COMPLETE THE FOLLOWING ▸
**a)** List every numbered section heading in the Hybrid VPLS draft, with its number, in order of appearance.
**b)** According to the Hybrid VPLS draft, what kind of recovery does the full-meshed architecture mandate?

TEXT UNDER STUDY ▸
○ ○ ○ ○ ○

In Hybrid VPLS, a bridge is able to failover to a redundant link when
a PW fails and hence is not dependent on IP or MPLS recovery. If PW
recovery is used independently, the recovery time of IP or MPLS and
bridging protocol should be coordinated as described. Otherwise, a
redundant recovery may disrupt service temporarily but CE routers and
bridges are still able to function as defined.
In contrast, the full-meshed architecture mandates the use of IP/MPLS
recovery and recovery must occur before the loss of connectivity
results in the consequences described in "Robustness".
5.6 Inter-AS
Since bridging is restricted to CLEs only, no inter-AS bridging or
multipoint swithing is required here. The bridging protocols running
among CLEs in different ASes are still within one VPLS instance.
Expires December 2003 Informational [Page 12]
Internet Draft Hybrid VPLS June 2003
5.7 Conclusions
Hence it is anticipated that in the long term, to build VPLS that
scales for many customers and can span many different AS or providers
:
- bridging of customer traffic is confined to the very edge of the
network (preferably the CLE, hence MAC address table size requirement
is the same as for a customer LAN, and not a global scalability issue
and not dependent on the number of MAC addresses in many customers'
LANs. Similarly the amount Spanning Tree BPDU processing is also
significantly less than if a device need to support many customers'
LAN. L2PEs can be used and scaled for a smaller number of customers
edge to edge, if the expectations are that the service will be used
for a smaller number of customers).
- this allows customer traffic to be tunneled over more scalable
network architectures (like routing) which can span many AS and/or
providers, rather than doing multipoint Ethernet switching over a
large global LAN. The latter is inherently difficult to scale unless
the fundamentals of Ethernet switching are changed to parallel
existing more scalable network architectures.
- the full-meshed architecture is inherently more fragile and
expensive to deploy and operate with mandatory requirements for full-
meshed protection and frequent monitoring of PWs, solely for
functional purposes.
6. Control Plane
6.1 Signaling (optional)
6.1.1 PE to PE
To setup PWs, [MARTINI-CTL] or/and [ETH-L2TP] may be used. For e.g.

○ ○ ○ ○ ○

DATA EXTRACT ▸
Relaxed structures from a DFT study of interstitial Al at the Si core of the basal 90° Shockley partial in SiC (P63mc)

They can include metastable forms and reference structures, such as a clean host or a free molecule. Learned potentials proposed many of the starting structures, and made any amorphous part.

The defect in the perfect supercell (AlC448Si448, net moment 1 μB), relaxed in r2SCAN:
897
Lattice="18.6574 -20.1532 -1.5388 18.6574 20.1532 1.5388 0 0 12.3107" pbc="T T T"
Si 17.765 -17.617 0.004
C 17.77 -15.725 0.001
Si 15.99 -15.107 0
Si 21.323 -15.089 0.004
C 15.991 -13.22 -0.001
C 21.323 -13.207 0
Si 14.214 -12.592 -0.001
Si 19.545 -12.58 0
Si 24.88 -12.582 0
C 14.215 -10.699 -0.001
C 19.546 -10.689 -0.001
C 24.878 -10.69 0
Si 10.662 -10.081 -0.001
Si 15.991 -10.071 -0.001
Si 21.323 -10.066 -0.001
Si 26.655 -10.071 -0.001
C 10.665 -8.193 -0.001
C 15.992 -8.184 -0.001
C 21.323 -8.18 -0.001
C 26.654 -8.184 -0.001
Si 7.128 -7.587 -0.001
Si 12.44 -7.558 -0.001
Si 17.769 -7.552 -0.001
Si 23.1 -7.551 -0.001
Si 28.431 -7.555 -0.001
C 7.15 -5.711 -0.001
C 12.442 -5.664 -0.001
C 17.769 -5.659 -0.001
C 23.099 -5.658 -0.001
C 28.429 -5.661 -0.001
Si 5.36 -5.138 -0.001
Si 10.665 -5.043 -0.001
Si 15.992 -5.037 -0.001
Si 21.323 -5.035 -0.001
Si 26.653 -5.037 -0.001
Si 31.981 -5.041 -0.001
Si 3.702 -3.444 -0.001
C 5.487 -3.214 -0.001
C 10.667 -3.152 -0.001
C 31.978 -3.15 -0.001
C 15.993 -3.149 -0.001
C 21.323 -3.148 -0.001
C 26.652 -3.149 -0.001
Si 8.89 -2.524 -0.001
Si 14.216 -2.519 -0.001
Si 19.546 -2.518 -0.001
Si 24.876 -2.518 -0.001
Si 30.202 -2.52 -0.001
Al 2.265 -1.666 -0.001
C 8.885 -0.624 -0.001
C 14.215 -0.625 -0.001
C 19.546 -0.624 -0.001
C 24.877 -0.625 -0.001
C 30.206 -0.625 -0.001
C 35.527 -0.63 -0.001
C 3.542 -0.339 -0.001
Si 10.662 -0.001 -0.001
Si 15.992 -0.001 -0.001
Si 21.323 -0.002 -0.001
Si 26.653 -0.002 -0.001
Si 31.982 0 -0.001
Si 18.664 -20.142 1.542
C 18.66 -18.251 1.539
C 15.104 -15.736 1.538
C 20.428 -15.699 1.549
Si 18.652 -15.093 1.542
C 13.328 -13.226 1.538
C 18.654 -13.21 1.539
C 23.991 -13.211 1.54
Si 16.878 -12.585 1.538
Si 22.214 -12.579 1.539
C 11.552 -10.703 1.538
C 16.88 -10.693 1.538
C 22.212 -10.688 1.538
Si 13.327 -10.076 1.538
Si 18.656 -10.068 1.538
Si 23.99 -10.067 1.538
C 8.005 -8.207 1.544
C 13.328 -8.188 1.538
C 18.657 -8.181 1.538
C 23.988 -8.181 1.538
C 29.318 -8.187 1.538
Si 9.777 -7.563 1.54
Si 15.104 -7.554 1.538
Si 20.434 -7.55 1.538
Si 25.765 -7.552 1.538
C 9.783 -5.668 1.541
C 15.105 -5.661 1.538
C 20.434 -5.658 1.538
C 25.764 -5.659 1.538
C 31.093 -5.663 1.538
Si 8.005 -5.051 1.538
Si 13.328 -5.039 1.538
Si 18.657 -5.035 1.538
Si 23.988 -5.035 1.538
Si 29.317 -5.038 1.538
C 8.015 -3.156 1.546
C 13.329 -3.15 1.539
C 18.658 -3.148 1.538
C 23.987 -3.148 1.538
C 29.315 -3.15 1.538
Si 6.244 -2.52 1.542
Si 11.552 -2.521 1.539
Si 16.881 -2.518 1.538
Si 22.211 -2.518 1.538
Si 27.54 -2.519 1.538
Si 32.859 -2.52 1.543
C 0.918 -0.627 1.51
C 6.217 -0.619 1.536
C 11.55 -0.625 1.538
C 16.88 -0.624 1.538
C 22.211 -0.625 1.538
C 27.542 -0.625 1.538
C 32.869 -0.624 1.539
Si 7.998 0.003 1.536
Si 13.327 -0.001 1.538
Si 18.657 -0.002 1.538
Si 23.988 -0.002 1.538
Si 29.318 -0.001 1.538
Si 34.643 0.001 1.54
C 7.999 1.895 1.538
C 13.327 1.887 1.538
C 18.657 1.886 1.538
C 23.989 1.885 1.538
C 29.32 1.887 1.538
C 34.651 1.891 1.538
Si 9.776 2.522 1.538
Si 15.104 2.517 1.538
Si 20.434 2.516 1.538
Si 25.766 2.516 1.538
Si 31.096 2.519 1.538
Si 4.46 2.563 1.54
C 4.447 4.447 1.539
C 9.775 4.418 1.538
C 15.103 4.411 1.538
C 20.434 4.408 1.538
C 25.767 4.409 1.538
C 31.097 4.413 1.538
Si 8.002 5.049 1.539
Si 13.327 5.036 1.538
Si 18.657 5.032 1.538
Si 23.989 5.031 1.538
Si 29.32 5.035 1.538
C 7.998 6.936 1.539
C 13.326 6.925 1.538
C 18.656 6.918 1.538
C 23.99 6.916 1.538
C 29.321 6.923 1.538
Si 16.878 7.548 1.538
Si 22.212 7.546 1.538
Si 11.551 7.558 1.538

○ ○ ○ ○ ○

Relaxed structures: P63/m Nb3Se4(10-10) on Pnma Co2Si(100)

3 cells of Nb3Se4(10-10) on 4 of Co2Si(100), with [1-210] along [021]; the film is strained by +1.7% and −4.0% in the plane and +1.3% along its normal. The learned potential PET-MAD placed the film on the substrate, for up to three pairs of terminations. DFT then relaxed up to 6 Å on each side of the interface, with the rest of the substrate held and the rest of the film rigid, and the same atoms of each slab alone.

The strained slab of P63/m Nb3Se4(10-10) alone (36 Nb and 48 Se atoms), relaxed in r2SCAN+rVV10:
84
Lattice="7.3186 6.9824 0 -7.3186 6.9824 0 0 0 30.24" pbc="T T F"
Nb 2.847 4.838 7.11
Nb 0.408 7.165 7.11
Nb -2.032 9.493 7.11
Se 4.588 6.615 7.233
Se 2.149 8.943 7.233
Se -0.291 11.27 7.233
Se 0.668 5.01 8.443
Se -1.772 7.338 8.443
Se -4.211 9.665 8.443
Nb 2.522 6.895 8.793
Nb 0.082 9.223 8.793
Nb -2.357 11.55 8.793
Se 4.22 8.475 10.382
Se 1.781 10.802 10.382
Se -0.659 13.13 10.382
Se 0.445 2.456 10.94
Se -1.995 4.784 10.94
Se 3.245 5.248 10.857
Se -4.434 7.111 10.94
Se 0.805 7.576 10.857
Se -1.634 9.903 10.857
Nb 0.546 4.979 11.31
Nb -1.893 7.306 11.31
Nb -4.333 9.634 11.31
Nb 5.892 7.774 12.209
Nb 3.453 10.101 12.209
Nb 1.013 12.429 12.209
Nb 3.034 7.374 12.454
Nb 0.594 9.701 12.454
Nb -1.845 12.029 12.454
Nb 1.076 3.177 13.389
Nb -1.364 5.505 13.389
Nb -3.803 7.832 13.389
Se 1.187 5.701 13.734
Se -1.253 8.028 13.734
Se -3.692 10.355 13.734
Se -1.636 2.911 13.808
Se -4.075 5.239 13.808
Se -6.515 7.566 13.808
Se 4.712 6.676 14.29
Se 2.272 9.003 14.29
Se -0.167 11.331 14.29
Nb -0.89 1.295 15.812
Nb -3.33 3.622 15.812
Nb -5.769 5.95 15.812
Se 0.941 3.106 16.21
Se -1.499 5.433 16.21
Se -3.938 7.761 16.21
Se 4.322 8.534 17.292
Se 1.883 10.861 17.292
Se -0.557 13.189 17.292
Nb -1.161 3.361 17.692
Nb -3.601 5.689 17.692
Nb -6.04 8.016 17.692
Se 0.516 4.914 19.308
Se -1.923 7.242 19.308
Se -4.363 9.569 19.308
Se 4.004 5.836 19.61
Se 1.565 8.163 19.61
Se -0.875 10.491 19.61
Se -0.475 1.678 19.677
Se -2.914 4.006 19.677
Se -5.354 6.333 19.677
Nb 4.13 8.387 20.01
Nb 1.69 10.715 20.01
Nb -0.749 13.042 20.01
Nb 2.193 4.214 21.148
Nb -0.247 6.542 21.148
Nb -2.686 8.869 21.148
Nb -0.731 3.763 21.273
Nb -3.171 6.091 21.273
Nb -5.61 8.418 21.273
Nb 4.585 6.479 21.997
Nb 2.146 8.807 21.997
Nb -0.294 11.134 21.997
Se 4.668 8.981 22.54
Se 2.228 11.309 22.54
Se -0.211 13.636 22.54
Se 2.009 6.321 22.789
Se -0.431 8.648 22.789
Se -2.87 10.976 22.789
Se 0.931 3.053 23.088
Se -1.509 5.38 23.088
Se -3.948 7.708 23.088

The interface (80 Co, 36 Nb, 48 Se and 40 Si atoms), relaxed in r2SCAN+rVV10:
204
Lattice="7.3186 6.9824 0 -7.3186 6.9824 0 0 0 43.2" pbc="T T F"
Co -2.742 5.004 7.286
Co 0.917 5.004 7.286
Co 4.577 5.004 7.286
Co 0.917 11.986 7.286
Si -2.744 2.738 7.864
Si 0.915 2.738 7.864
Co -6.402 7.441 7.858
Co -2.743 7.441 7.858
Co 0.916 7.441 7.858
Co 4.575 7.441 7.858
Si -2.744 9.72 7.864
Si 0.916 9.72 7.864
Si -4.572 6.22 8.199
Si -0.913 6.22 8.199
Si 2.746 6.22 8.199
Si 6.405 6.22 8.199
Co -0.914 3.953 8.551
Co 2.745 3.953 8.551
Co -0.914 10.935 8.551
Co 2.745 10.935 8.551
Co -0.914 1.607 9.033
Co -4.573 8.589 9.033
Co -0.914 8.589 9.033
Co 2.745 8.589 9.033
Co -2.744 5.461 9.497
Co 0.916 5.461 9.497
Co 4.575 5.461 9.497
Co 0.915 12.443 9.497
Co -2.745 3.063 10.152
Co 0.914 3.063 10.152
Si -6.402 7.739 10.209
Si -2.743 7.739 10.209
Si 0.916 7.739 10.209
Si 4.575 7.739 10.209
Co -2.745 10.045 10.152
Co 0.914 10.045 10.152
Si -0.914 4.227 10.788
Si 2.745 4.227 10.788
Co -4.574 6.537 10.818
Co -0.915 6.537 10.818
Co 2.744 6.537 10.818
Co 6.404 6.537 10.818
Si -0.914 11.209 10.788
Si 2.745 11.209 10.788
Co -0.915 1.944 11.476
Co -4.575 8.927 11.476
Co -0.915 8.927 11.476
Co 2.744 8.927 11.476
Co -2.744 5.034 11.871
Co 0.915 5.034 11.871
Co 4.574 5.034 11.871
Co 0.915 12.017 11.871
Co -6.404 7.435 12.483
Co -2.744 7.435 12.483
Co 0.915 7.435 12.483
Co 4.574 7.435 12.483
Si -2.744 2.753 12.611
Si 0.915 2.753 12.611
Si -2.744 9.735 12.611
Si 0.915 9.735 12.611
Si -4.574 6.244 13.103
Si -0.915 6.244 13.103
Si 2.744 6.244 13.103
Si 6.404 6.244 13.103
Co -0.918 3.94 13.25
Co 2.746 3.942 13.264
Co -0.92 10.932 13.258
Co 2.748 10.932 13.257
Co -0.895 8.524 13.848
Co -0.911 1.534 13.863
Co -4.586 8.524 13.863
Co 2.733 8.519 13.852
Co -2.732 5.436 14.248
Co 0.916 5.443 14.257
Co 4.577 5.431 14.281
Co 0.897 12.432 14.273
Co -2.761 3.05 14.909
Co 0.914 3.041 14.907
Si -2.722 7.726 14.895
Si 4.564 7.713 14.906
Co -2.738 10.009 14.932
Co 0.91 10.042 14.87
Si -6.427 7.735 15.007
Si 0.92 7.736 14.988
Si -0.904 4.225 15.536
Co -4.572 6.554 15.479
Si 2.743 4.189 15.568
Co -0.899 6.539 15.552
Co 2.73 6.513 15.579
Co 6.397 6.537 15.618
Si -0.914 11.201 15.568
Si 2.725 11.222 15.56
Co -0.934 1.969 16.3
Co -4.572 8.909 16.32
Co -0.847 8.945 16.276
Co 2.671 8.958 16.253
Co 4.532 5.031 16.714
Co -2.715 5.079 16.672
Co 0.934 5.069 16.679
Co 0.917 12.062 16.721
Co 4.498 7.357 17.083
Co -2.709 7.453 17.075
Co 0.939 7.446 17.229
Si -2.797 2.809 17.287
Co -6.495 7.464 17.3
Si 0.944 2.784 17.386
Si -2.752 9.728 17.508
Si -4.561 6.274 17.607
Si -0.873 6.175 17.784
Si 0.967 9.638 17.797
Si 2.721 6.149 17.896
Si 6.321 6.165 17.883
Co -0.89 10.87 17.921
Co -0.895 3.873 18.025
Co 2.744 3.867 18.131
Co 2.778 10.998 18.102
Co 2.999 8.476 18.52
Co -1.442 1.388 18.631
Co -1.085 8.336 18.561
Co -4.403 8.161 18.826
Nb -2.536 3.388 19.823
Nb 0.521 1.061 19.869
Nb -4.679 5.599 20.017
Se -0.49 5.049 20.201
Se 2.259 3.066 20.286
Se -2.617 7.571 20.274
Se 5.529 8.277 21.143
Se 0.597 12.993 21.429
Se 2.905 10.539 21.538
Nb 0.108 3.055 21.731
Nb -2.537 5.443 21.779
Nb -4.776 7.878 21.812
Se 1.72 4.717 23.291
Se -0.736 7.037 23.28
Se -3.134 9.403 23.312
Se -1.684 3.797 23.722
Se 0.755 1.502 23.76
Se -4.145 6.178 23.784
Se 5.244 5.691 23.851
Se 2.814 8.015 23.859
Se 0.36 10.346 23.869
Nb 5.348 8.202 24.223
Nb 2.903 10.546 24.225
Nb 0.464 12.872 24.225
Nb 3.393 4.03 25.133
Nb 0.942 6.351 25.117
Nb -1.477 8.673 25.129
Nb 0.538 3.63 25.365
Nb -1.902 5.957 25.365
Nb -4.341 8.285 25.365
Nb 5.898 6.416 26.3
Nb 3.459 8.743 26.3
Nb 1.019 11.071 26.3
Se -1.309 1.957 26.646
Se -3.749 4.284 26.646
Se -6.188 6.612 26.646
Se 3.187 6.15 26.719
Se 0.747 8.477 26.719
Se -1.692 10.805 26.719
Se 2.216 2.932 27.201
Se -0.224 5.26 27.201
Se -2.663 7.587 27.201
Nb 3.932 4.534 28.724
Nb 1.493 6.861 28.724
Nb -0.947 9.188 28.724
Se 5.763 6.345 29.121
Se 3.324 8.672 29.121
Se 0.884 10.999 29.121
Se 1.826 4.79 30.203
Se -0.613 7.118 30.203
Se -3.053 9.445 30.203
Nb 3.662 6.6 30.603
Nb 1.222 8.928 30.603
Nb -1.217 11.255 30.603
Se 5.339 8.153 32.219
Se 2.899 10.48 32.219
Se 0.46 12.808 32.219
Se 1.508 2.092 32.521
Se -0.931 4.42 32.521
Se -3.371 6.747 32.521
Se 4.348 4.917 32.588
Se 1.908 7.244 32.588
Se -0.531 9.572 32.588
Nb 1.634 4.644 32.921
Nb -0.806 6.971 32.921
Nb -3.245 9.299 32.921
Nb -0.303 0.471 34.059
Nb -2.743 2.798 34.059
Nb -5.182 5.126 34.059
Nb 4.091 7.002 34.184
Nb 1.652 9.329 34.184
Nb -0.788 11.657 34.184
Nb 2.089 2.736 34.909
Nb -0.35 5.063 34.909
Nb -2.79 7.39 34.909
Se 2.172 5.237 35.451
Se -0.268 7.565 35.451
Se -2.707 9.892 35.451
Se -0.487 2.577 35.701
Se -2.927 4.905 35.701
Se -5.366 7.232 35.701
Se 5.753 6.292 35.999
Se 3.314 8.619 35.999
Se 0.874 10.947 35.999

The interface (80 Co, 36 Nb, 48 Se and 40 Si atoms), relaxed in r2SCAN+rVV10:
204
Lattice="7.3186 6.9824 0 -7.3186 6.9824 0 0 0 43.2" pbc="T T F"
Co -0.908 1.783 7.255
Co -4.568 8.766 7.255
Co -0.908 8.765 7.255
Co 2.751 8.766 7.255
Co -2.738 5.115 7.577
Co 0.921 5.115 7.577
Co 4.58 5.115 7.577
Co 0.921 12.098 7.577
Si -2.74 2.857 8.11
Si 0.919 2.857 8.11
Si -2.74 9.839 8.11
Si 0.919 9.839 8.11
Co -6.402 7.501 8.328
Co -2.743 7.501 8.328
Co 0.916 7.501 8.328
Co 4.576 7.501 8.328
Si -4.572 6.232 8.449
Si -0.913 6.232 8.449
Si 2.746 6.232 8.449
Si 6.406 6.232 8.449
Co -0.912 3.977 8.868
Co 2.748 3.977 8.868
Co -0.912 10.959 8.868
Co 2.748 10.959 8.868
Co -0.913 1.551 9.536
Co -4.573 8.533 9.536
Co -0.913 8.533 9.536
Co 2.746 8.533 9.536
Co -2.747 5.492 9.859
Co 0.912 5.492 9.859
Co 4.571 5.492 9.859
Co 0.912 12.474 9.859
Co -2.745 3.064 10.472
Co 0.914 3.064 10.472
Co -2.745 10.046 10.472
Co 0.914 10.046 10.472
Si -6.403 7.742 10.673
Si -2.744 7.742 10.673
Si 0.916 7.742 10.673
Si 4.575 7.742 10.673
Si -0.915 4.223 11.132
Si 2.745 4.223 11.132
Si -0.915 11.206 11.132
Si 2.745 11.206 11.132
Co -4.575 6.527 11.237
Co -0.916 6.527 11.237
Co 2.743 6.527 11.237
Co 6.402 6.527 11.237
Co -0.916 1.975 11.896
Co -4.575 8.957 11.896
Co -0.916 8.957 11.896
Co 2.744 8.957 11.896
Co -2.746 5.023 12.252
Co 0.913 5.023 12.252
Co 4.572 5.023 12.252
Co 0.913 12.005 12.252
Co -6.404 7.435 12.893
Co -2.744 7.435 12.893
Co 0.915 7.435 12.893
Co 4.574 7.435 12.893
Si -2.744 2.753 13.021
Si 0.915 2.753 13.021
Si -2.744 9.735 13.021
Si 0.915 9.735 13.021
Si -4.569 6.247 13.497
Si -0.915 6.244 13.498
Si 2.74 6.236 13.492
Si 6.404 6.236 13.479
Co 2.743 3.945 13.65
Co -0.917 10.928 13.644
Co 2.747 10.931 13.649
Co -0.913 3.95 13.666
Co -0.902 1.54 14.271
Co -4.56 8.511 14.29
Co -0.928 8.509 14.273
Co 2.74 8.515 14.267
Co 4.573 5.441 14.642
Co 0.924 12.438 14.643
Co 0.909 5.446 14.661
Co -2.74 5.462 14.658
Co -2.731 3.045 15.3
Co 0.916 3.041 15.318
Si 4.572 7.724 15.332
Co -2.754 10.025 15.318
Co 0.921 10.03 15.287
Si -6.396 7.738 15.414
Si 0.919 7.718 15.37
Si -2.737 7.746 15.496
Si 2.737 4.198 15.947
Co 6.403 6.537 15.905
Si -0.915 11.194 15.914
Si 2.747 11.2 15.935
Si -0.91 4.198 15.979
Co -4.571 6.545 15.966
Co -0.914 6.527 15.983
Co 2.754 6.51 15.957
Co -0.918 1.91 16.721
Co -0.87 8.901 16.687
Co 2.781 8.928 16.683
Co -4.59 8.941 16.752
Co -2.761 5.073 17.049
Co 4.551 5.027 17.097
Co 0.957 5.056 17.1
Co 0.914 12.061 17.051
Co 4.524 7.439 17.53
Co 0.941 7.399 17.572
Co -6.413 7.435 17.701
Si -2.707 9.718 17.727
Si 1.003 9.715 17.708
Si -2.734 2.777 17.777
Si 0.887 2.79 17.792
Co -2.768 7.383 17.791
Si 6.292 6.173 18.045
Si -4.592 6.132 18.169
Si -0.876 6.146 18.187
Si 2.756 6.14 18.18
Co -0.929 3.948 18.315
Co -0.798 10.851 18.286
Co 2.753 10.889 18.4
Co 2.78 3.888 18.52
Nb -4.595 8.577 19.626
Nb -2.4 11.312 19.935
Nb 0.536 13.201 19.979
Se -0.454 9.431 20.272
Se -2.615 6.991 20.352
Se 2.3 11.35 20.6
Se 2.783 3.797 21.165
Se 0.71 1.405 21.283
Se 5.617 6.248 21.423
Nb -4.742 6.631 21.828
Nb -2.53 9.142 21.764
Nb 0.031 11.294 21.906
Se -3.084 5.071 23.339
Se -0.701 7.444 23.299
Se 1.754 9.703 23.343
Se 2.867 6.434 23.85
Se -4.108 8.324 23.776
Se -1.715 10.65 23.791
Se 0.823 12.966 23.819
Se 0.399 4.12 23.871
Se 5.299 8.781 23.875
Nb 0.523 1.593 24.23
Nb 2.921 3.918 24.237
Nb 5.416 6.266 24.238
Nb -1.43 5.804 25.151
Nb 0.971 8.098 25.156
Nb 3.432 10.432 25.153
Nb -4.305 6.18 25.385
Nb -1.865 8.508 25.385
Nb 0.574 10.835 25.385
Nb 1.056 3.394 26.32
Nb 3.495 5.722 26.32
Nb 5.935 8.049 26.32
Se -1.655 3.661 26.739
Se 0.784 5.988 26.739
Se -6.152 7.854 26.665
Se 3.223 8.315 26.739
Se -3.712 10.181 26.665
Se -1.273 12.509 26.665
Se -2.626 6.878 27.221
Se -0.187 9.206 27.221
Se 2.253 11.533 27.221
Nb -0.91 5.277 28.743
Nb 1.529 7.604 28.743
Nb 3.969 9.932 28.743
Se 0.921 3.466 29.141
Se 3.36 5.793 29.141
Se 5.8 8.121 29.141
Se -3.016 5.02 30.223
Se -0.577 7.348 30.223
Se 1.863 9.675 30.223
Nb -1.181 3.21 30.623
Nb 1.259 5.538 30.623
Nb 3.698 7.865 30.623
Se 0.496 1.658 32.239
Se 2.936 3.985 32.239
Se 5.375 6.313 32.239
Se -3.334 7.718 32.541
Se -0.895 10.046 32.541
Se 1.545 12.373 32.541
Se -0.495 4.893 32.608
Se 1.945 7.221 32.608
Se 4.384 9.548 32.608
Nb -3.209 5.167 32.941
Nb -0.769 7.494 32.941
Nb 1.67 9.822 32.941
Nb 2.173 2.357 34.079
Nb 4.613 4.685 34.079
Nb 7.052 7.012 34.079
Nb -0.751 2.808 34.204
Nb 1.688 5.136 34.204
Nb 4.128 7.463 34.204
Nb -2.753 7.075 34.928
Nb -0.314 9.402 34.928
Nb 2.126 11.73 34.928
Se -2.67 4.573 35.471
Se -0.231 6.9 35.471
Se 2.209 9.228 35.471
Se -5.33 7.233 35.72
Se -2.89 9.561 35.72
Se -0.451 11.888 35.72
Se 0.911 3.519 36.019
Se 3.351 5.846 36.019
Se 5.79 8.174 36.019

○ ○ ○ ○ ○

RESPONSES IN ORDER ▸
**a)**
5.6 Inter-AS
5.7 Conclusions
6. Control Plane
6.1 Signaling (optional)
6.1.1 PE to PE

**b)** IP/MPLS recovery